Goal of the exercise
Find the string "single" in the listing and report every line that has it.
★ ★ ★ ★
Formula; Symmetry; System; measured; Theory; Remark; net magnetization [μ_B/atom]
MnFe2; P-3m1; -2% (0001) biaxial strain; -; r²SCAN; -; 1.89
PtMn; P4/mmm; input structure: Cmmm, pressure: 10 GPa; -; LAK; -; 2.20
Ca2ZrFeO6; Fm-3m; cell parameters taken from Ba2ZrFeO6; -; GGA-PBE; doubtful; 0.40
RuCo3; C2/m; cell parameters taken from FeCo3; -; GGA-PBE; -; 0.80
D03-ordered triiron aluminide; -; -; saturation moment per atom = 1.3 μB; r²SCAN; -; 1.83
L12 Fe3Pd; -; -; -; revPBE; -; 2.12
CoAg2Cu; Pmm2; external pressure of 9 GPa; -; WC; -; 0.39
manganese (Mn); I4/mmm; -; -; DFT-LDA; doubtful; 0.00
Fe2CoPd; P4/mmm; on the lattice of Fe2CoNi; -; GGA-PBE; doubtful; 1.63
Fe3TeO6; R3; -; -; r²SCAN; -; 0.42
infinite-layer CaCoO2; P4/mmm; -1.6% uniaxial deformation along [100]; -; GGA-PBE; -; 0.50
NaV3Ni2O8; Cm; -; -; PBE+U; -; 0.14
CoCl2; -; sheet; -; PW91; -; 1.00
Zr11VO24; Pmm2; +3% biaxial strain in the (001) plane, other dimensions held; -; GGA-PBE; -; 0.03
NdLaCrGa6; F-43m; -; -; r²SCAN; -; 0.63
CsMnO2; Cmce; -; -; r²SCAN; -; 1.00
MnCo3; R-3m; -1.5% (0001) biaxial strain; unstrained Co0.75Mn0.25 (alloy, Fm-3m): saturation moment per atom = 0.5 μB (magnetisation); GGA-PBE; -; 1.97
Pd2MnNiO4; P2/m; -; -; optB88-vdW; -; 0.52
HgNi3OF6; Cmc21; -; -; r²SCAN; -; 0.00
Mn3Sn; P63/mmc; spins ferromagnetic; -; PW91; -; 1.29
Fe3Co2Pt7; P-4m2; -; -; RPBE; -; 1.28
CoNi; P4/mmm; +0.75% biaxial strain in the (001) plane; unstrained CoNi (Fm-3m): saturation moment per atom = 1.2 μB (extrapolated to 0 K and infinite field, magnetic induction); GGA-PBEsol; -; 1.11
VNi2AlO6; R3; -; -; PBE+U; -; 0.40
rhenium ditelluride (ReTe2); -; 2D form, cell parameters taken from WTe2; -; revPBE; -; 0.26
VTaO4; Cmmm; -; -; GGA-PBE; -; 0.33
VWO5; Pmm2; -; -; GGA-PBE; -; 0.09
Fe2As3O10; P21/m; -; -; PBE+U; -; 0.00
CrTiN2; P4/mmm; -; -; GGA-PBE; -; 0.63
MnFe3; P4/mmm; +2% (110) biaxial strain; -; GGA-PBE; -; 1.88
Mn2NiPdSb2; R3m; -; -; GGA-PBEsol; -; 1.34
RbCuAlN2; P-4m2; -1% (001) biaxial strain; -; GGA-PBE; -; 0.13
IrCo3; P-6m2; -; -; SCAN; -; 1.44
★ ★ ★ ★
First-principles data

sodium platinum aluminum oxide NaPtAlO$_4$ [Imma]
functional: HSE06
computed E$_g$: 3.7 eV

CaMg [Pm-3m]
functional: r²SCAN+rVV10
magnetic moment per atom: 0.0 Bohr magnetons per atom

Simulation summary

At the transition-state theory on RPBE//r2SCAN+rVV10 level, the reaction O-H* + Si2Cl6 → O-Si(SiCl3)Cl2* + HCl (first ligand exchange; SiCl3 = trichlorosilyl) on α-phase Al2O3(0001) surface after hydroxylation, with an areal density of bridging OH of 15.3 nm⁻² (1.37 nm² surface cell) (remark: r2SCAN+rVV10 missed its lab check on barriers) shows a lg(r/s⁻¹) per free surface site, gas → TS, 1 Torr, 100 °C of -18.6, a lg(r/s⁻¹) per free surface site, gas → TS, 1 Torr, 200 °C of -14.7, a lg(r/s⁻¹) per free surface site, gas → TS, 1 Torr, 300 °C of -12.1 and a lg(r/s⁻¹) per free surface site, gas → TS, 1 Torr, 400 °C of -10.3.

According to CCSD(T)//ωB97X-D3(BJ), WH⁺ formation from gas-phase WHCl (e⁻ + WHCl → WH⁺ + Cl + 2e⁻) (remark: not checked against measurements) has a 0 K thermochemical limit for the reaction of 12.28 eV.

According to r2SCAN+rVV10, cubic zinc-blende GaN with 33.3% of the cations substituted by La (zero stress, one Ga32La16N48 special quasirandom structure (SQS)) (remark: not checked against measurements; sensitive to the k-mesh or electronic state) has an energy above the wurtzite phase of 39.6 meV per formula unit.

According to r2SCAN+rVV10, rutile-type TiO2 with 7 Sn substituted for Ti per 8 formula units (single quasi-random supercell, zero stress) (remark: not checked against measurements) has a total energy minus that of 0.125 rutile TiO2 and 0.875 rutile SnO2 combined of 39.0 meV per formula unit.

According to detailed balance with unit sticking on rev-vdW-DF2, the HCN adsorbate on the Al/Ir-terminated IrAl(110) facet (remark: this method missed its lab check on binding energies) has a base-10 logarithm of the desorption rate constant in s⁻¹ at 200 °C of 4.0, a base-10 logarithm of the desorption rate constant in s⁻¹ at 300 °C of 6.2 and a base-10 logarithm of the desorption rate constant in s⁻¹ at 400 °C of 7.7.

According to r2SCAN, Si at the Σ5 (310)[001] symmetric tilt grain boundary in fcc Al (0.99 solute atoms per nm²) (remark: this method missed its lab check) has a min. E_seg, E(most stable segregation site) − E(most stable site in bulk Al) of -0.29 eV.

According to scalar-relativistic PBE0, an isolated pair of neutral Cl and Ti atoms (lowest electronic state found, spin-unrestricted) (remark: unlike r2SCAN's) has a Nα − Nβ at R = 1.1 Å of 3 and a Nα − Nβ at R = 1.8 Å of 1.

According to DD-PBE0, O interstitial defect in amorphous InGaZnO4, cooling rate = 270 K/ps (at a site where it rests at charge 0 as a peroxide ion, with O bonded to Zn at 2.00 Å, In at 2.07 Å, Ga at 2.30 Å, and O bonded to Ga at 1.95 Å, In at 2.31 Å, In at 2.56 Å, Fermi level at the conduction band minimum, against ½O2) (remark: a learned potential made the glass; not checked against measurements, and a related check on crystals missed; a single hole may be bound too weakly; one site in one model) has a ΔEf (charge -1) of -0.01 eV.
★ ★ ★ ★
Exercise response
According to r2SCAN+rVV10, rutile-type TiO2 with 7 Sn substituted for Ti per 8 formula units (single quasi-random supercell, zero stress) (remark: not checked against measurements) has a total energy minus that of 0.125 rutile TiO2 and 0.875 rutile SnO2 combined of 39.0 meV per formula unit.
According to DD-PBE0, O interstitial defect in amorphous InGaZnO4, cooling rate = 270 K/ps (at a site where it rests at charge 0 as a peroxide ion, with O bonded to Zn at 2.00 Å, In at 2.07 Å, Ga at 2.30 Å, and O bonded to Ga at 1.95 Å, In at 2.31 Å, In at 2.56 Å, Fermi level at the conduction band minimum, against ½O2) (remark: a learned potential made the glass; not checked against measurements, and a related check on crystals missed; a single hole may be bound too weakly; one site in one model) has a ΔEf (charge -1) of -0.01 eV.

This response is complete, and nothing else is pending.